Those who regularly follow art headlines have probably seen now that Michikawa Shozo had been attending an ArtCeram exhibition in April. While this is certainly big news for those who are familiar with Michikawa’s work, those who might not be as familiar with it may not realize just why this is so important. Regardless, it’s really nice to see an artist like this make ceramic work so accessible to European audiences.

Back in 2008 Michikawa’s work was exhibited at the Clara Scremini Gallery in Paris, and it’s also been seen at the Galerie Besson in both France and the United Kingdom. He was originally born in Hokkaido in 1953 and graduated from Aoyama Gakuin University in 1975. He ended up focusing primarily on ceramic work in places like Aichi and Seto, though his work has been seen worldwide.

In fact, as well as Japan he’s been viewed quite often in the United States, the Philippines and in Mongolia. Michikawa is something of an international celebrity when it comes to ceramic art fans. That being said, he’s been rather approachable in spite of all this.

For instance, he held workshops at the Technical University of Philippines and at the Mongolia Art College, which allowed people to get closer to his art than they otherwise would have been able to. That’s pretty impressive when it comes down to it.

Perhaps the most impressive aspect is the wide variety of different styles that he works with. Beni kohiki, kohiki, tanka, two types of ash glazes and iron mat glazes are all media that the artist has worked with. For that matter, he’s also been involved with making a variety of different types of objects too.

He’s put incense burners, vases, bowls, tea bowls, lids and mizusashi on display.

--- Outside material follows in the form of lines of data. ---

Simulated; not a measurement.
{"formula": "YbHCl", "space_group": "P4/nmm", "property": "orbital make-up of the electronic states", "method": {"name": "r²SCAN, with Löwdin's projections of the states", "program": "our DFT code", "known_error": "In our tests on 61 crystals, our DFT code and VASP agreed within 0.05 eV on a centre and 1 point on a share nine times in ten, but another choice of orbitals often changes a share by 10 to 60% of itself, and typically moves a centre by 0.1 eV, or by 0.3 for an early metal's d and 0.7 for a metal's p."}, "notes": ["Our DFT code projects the states on free atoms' orbitals, made orthogonal by Löwdin's method, and our own script averages over energy, so counts and shares are approximate.", "A shell's centre is the mean energy of the middle 80% of its filled states, over all its element's atoms, and its marks are the means around their 10% and 90% points. Its count includes its share of the bonds, so a formally empty shell has one too.", "Energies are from the valence-band top, and states are counted down to −12 eV, or −17 for Yb 5d and Cl 3p. A shell may have gaps between its marks, so its centre is a mean and needn't be a level. Weight in a distant band can pull a mark far out, and the centre too.", "The shares of the highest filled and the lowest empty state are means over any states that are degenerate with them. Those within 0.3 eV can differ, since a flatter band nearby can outweigh that state.", "The rest of the states lies in shells that aren't named, such as most elements' outer s, or in no orbital, as between the atoms. Most metals' empty p shells aren't projected on, so their neighbours' counts and shares take in part of that weight.", "The d shell of Yb is wide enough to take in part of the neighbours' states, so its weight in the filled states can be too high.", "These states are calculated without spin–orbit coupling, which would split Yb 4f, and could mix or swap the make-up of the band edges.", "The remaining notes are on the crystal's structure and ground state.", "r²SCAN binds trivalent Yb too weakly, by about 0.6 eV for each Yb atom beyond its usual error, and divalent YbCl₂ by 0.4, in our tests against measurement.", "r²SCAN puts ytterbium's filled 4f states too high, so the real gap may be much wider than r²SCAN's.", "The ground state's two gaps alone don't show whether spin–orbit coupling has inverted the bands.", "With spin–orbit coupling a gap in r²SCAN is usually too narrow, unless the bands are inverted, so it needn't be nearer the real one than the gap without."], "structure": {"origin_choice": 2, "cell": {"a": 3.76, "c": 6.861}, "sites": [["Yb", "2c", 0.25, 0.25, 0.1918], ["H", "2a", 0.75, 0.25, 0], ["Cl", "2c", 0.25, 0.25, 0.651]], "relaxed_in": "r²SCAN", "starting_structure": "a calculated one from the Materials Project"}, "values": {"filled_shells": {"Yb 5d": {"electrons_per_atom": 1.2, "centre_eV": -5.72, "lower_mark_eV": -7.8, "upper_mark_eV": -2.9}, "Yb 4f": {"electrons_per_atom": 13.9, "centre_eV": -0.09, "lower_mark_eV": -0.2, "upper_mark_eV": 0.0}, "H 1s": {"electrons_per_atom": 1.1, "centre_eV": -5.01, "lower_mark_eV": -7.3, "upper_mark_eV": -4.4}, "Cl 3p": {"electrons_per_atom": 5.3, "centre_eV": -6.5, "lower_mark_eV": -7.8, "upper_mark_eV": -5.2}}, "shares_within_0.3_eV_of_the_valence_band_top_percent": {"Yb 4f": 99, "Yb 5d": 1}, "shares_within_0.3_eV_of_the_conduction_band_bottom_percent": {"Yb 5d": 83, "Yb 4f": 12, "Cl 3p": 1, "the rest": 5}, "shares_of_the_highest_filled_state_percent": {"Yb 4f": 99, "Cl 3p": 1}, "shares_of_the_lowest_empty_state_percent": {"Yb 5d": 79, "Yb 4f": 17, "the rest": 4}}, "ground_state": {"method": "r²SCAN", "program": "our DFT code", "energy_above_hull_meV_per_atom": 0, "magnetic_order": "none"}, "run_times": {"this_property": ["Our DFT code, r²SCAN single point with density of states (6 atoms, 320 k-points, 1,800-point k-mesh for the density of states): 19 s on 4 vCPUs (AMD EPYC)."]}}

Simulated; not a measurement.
{"formula": "Ti5Co", "space_group": "P6_3/mmc", "property": "electric field gradients and quadrupole couplings", "method": {"name": "r²SCAN", "program": "dft", "known_error": "In our tests on 74 crystals, none a known magnet or with a U, 83 quadrupole couplings lay typically 10% from the measured ones, but small ones can be far off, and in four salts with nearly degenerate d orbitals Fe's Mössbauer splittings were mostly 1.6 to 3 times too large."}, "notes": ["The gradients are for atoms at rest. Vzz is the tensor's principal value of largest size. A coupling is the size of eQVzz/h, for the isotope's tabulated quadrupole moment Q (Stone, IAEA, INDC(NDS)-0833, 2021). A site's number counts its element's sites in the structure's order.", "The gradients are those of the magnetic state, whose order, uneven filling of the orbitals or slight distortion can give a site a gradient or an asymmetry that the structure's symmetry forbids. Where it makes a site's atoms differ, the largest is given. An NQR line leaves out the hyperfine field of that order, which would split it.", "The remaining notes are on the crystal's structure and ground state.", "r²SCAN puts the magnetic metals Cr, Fe and Co too low in energy beside many of their compounds, so one that has been made can seem unstable, most of all where that element is among its competing phases."], "caution": "Some of these results are doubtful; see the notes after them.", "structure": {"cell": {"a": 5.502, "c": 7.293}, "sites": [["Ti", "4f", "1/3", "2/3", 0.0706], ["Ti", "6h", 0.8313, 0.6626, 0.25], ["Co", "2a", 0, 0, 0]], "relaxed_in": "r²SCAN", "starting_structure": "a calculated one from the Open Quantum Materials Database"}, "values": {"sites": {"Ti1": {"Vzz_1e21_V_per_m2": 1.75, "asymmetry": 0.0, "isotope": "49Ti", "quadrupole_coupling_size_MHz": 10.4, "highest_NQR_line_MHz": 2.23}, "Ti2": {"Vzz_1e21_V_per_m2": 2.0, "asymmetry": 0.2, "isotope": "49Ti", "quadrupole_coupling_size_MHz": 12.0, "highest_NQR_line_MHz": 2.55}, "Co": {"Vzz_1e21_V_per_m2": 1.98, "asymmetry": 0.0, "Vzz_axis": "along c", "isotope": "59Co", "quadrupole_coupling_size_MHz": 20.1, "highest_NQR_line_MHz": 4.31}}}, "ground_state": {"method": "r²SCAN", "program": "dft", "energy_above_hull_meV_per_atom": 100, "magnetic_order": "ferromagnetic"}, "notes_on_the_results": {"notes": ["By Löwdin's projections, Co's d orbitals hold 7.94 electrons, and dxy + dx²−y² − (dxz + dyz)/2 − dz² is −0.08, with z along the axis of Vzz. These counts move charge from anions to cations, so they compare only between sites with like neighbours, and to about 0.03 electron. A positive imbalance makes Vzz more positive, but uneven p orbitals, which aren't counted, often outweigh it.", "At Ti1 and Ti2, a coarser mesh of k-points may change the gradient by up to a quarter, or by 0.04 × 10²¹ V/m² where it is small.", "The remaining notes are on the crystal's structure and ground state.", "Another structure of this formula, one from OQMD in space group Cmcm, lies 7 meV per atom below the crystal.", "DFT often gives a metal weak moments that the real one lacks, so this one's may not be real."]}, "run_times": {"this_property": ["r²SCAN single point with electric field gradients, 2 runs (12 atoms, spin-polarised): 39 s (567 k-points) and 67 s (1,296 k-points) on 16 vCPUs (Intel Xeon).", "r²SCAN single point (12 atoms, 567 k-points, spin-polarised): 67 s on 16 vCPUs (Intel Xeon).", "Together these used 46 vCPU-minutes."]}}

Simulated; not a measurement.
{"formula": "Ti3IrS8", "space_group": "R-3m", "property": "one free layer's structure and bands, and the energy to peel it off the crystal", "method": {"name": "r²SCAN+rVV10", "program": "dft", "known_error": "In our tests its exfoliation energies lay within the wide scatter of measurements for three crystals and 35% under the one measurement for a fourth, and of gapless layers only graphene has been compared, whose work function it put 0.3 eV too low."}, "notes": ["The layer's values leave out spin–orbit coupling.", "The shortest contact between the crystal's layers is S–S.", "The layer was relaxed with about 14 Å of vacuum between its images, keeping its symmetry, and wasn't tested for distortions or unstable vibrations. Its cell is converged to about 0.3% by its stress, with any steps made between relaxations in fixed cells.", "The space group and the ground state are the bulk crystal's, as are the sizes of the errors in the later notes, though their warnings about the method hold for the layer too."], "caution": "Some of these results are doubtful; see the notes after them.", "values": {"exfoliation_energy_meV_per_Å2": 19.8, "exfoliation_energy_meV_per_atom": 64, "exfoliation_energy_from_a_better_stacking_meV_per_Å2": 22.0, "layer_band_gap_eV": 0.0, "layer_states_at_fermi_level_per_eV_per_atom": 0.45, "layer_work_function_eV": 6.2, "layer_magnetic_order": "none", "layer_thickness_between_outermost_nuclei_Å": 2.89, "layer_strain_when_freed_percent": 0.0, "layer_spacing_in_the_crystal_Å": 6.0, "shortest_contact_between_layers_Å": 3.65}, "structure": {"free_layer": {"layer_group_in_its_standard_setting": "p-3m1", "cell": {"a": 6.677, "b": 6.677, "gamma": 120.0}, "columns": ["element", "x", "y", "height_Å"], "atoms": [["Ti", 0.0, 0.5, 0.0], ["Ti", 0.5, 0.0, 0.0], ["Ti", 0.5, 0.5, 0.0], ["Ir", 0.0, 0.0, 0.0], ["S", 0.1653, 0.3305, -1.445], ["S", 0.1653, 0.8347, -1.445], ["S", 0.6695, 0.8347, -1.445], ["S", 0.6667, 0.3333, -1.444], ["S", 0.3333, 0.6667, 1.444], ["S", 0.3305, 0.1653, 1.445], ["S", 0.8347, 0.1653, 1.445], ["S", 0.8347, 0.6695, 1.445]], "relaxed_in": "r²SCAN+rVV10"}, "bulk_crystal": {"cell": {"a": 6.677, "c": 18.01}, "sites": [["Ti", "9d", 0.5, 0, 0.5], ["Ir", "3b", 0, 0, 0.5], ["S", "6c", 0, 0, 0.2468], ["S", "18h", 0.1653, 0.8347, 0.5803]], "relaxed_in": "r²SCAN+rVV10", "starting_structure": "a calculated one from the Alexandria database"}}, "ground_state": {"method": "r²SCAN+rVV10", "program": "dft", "energy_above_hull_meV_per_atom": 86, "magnetic_order": "none"}, "notes_on_the_results": {"notes": ["By an estimate from runs of rigid layers, the crystal would gain 2.2 meV/Å² by sliding its layers to another stacking.", "The remaining notes are on the crystal's structure and ground state.", "The crystal's relaxation began in space group C2/m with 12 atoms in the primitive cell, and ended within 0.03 Å of the higher symmetry of space group R-3m.", "Spin–orbit coupling takes the ground state's density of states at the Fermi level from 0.47 to 0.57 per eV per atom."]}, "run_times": {"this_property": ["r²SCAN+rVV10 single point, 11 runs (12 atoms): from 10 s (81 k-points, cell with vacuum) to 30 s (891 k-points) on 16 vCPUs (AMD EPYC), summing to 3.6 min.", "r²SCAN+rVV10 single point (12 atoms, 81 k-points, cell with vacuum): 14 s on 4 vCPUs (AMD EPYC).", "r²SCAN+rVV10 relaxation in a fixed cell, 2 runs (12 atoms, 81 k-points, cell with vacuum): 8 s (4 steps) and 9 s (2 steps) on 16 vCPUs (AMD EPYC).", "r²SCAN+rVV10 single point with band energies (12 atoms, 81 k-points, bands at 57 k-points, cell with vacuum): 11 s on 16 vCPUs (AMD EPYC).", "Together these used 66 vCPU-minutes."]}}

In fact, these were all placed on display at a single solo exhibition in China back in July 2005. The artist has become well known for his eclectic work, but hasn’t made himself into a jack-of-all-trades. He still works with skillful ceramic processes regardless of what it is that he’s making.

Judging by how he describes his work it could be suggested that the artist finds shaping clay to be a spiritual process. Few things cleanse the soul as much as creating something from nothing, but observing the work in question might help those who aren’t creators in their own right to adopt some of Michikawa’s outlook.